Copyright © 2014 Albuquerque Journal
City Council leadership on Wednesday announced a new set of rules for the public in the wake of Monday’s meeting, which was taken over by loud protesters upset at Albuquerque police.
The plan includes enforcing old rules and adding a few new ones.
At a news conference in City Council chambers on Wednesday, Council President Ken Sanchez outlined the changes and said he has asked for additional police and security presence.
“The council takes the people’s right to speak very, very seriously and firmly believes that everyone’s right to participate needs to be honored,” said Sanchez, who was joined by Council Vice President Trudy Jones.
But Sanchez said the “disruptive public outburst” at Monday’s meeting prevented 50 people from speaking during the public comment period.
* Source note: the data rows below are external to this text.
Crystal	Space group	System	Functional	Remark	Result	lab value
cubic Be1 Co2 O1 Ti3	Fd-3m, No. 227	-	r2SCAN	the magnetic order is undecided	max. atomic moment 0.74 μB; magnetisation μ_0M 0.00 T; modulus of the electron spin polarization P(E_F) 0.00 %; energetic preference for ferromagnetism over the lowest-lying alternative ordering -3.1 meV per magnetic atom	-
hexagonal C2 Mo1 Ti1	P6_3/mmc, No. 194	(10-11) face	r2SCAN	-	γ_surf 2.95 J/m2	-
LaSi2	P42/mmc	-	r2SCAN	-	bulk modulus B_0 81 GPa	-
NiSbO4	Cmmm	-	r2SCAN	-	mean atomic volume 10.4 Å³ per atom	-
tetragonal K3 Mo1 O5	I4/mcm, No. 140	(011) face, on: anion	r2SCAN+U	-	energy of adsorption E_ad of H bound to an anion -2.83 eV	-
orthorhombic ordered ZrGe0.75Si1.25	Amm2, No. 38	(302) face	r2SCAN	-	γ_surf 1.37 J/m2	-
trigonal Cu2 Pt6 Ta1	P-31m, No. 162	(0001) face, slab: large	RPBE	-	RPBE-calculated oxygen adsorption energy ΔE_O* 2.26 eV; ΔE_ads(OH) at the RPBE level 1.12 eV; RPBE adsorption energy difference ΔE_O − ΔE_OH 1.15 eV	-
ZnGa2SnN4	Pc	-	HSE06	-	computed energy band gap 2.14 eV	-
Ba2V2O7	P-1	-	r2SCAN	-	r2SCAN electronic dielectric constant 3.41	-
hexagonal Hf2 N5 Rb1 Zr2	P6_3/mmc, No. 194	-	r2SCAN	-	elongation of the equilibrium crystal shape 1; Wulff area fraction of the main facet family 74 %; mean surface energy of the equilibrium morphology 0.83 J/m2	-
triclinic Al5 F30 In4 Tl1	P-1, No. 2	-	HSE06	-	computed band-gap energy (incl. SOC) 6.04 eV	-
trigonal C6 Ga3 Pb1 Sn1 Ti10	P3m1, No. 156	-	PBEsol	-	G 105 GPa; elastic modulus 252 GPa	-
tetragonal Al2 O4 V1	P4_122, No. 91	(110) face	r2SCAN+U	-	IP 3.83 eV	-
NiAs-type TiSb	-	-	r2SCAN+rVV10	-	computed energy band gap 0.00 eV	-
monoclinic Bi1 Cl3 Lu2 O3	P2_1/m, No. 11	-	PBE0	-	mean atomic volume 20.4 Å³ per atom	-
rhombohedral I4 K6 Pd1	R-3c, No. 167	-	r2SCAN+rVV10	-	total magnetic moment per atom 0.00 Bohr magnetons per atom	-
monoclinic B1 Cu1 F6	P2_1/c, No. 14	-	r2SCAN+rVV10	-	max. atomic moment 1.15 μB; magnetisation μ_0M 0.00 T; energetic preference for ferromagnetism over the lowest-lying alternative ordering -91 meV per magnetic atom	-
orthorhombic Al1 Ba1 La1 O4	P2_12_12_1, No. 19	-	r2SCAN	-	total magnetic moment per atom 0.00 Bohr magnetons per atom	-
hexagonal F1 Li1	P6_3/mmc, No. 194	-	r2SCAN	-	ΔH_f -3.11 eV per atom	F1 Li1 (Fm-3m): formation enthalpy -616.9 kJ/mol (298 K, NIST-JANAF thermochemical tables)
monoclinic Fe8 Ge12 O48 Sm9	C2, No. 5	-	r2SCAN	-	mean atomic volume 12.5 Å³ per atom	-
monoclinic Cu27 Se16	P2, No. 3	-	r2SCAN	-	ΔH_f -0.15 eV per atom	-
Tm6Ni3Zn2	I4/mmm	-	r2SCAN	-	D_calc 9.87 g cm⁻³; energy relative to the most stable decomposition products 36 meV atom⁻¹; density of states at the Fermi level 0.69 per eV per atom	-
tetragonal Pd1 Ru1	P4/nmm, No. 129	-	r2SCAN	-	D_calc 12.10 g cm⁻³; energy relative to the most stable decomposition products 79 meV atom⁻¹; E_coh 5.12 eV per atom; density of states at the Fermi level 1.00 per eV per atom	-
triclinic Bi1 O16 Rb4 Sr4 V3	P-1, No. 2	-	r2SCAN	-	D_calc 4.66 g cm⁻³; energy relative to the most stable decomposition products 38 meV atom⁻¹; E_coh 5.13 eV per atom	-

And the Council was unable to vote on important police reforms and to approve a municipal bond, which cost taxpayers money, he said.
It also meant that there were some agenda items left over to be considered during today’s meeting.
The new rules are interim changes, and Sanchez said the full council could consider making permanent rule changes in the near future.
The changes include:
- No signs, props or other campaign material, except that which can be presented on the overhead projector, will be allowed in the Council chambers.
- Only the person speaking during public comment periods may stand at the podium or in the area around it, with the exception of those who need a translator or assistance.
- The two-minute limit for speakers will be strictly enforced.
- There will be no tolerance for disruptive public outbursts.
- The wheelchair ramp to the right of the City Council dais will no longer be open to those wishing to film, per a Fire Marshal’s Office recommendation. Those with cameras will still be able to film the meeting from the left of the dais.
During Monday’s rowdy meeting, protesters tried to arrest APD Chief Gorden Eden, who was named to that position in February, shouted at councilors and ignored Sanchez’s attempts to restore order.
Public criticism of APD has mounted due to more than two dozen fatal police shootings since 2010. The city is beginning a series of negotiations with the Department of Justice to set and implement numerous reforms after a DOJ investigation and report found APD has repeatedly used excessive force. The report criticized numerous areas, including APD’s training and its very culture.
David Correia, an organizer of the Monday meeting protest, said the City Council would not be in the position of changing its rules if councilors had heeded four years’ worth of criticism of the police department and made reforms during that time.
“I wish they would have moved as quickly as they have regarding these changes on the question of APD violence,” he said. “Then we wouldn’t be having this discussion in the first place.”
He also said he “would hope” that the message the council received after the Monday meeting was not just about the need to change public comment rules, but also the necessity to implement drastic reforms of the police department.
Earlier Wednesday, the Greater Albuquerque Chamber of Commerce expressed concern about security at today’s council meeting. It said it was interested in weighing in on two agenda items but was worried about the “chaos” that occurred at Monday’s meeting. It urged the council to ensure that the public was comfortable at the meeting.
In response, a policy analyst for Councilor Dan Lewis assured the chamber in an email that anyone who wants to speak at the meeting will be able to do so without interruption from fellow members of the public.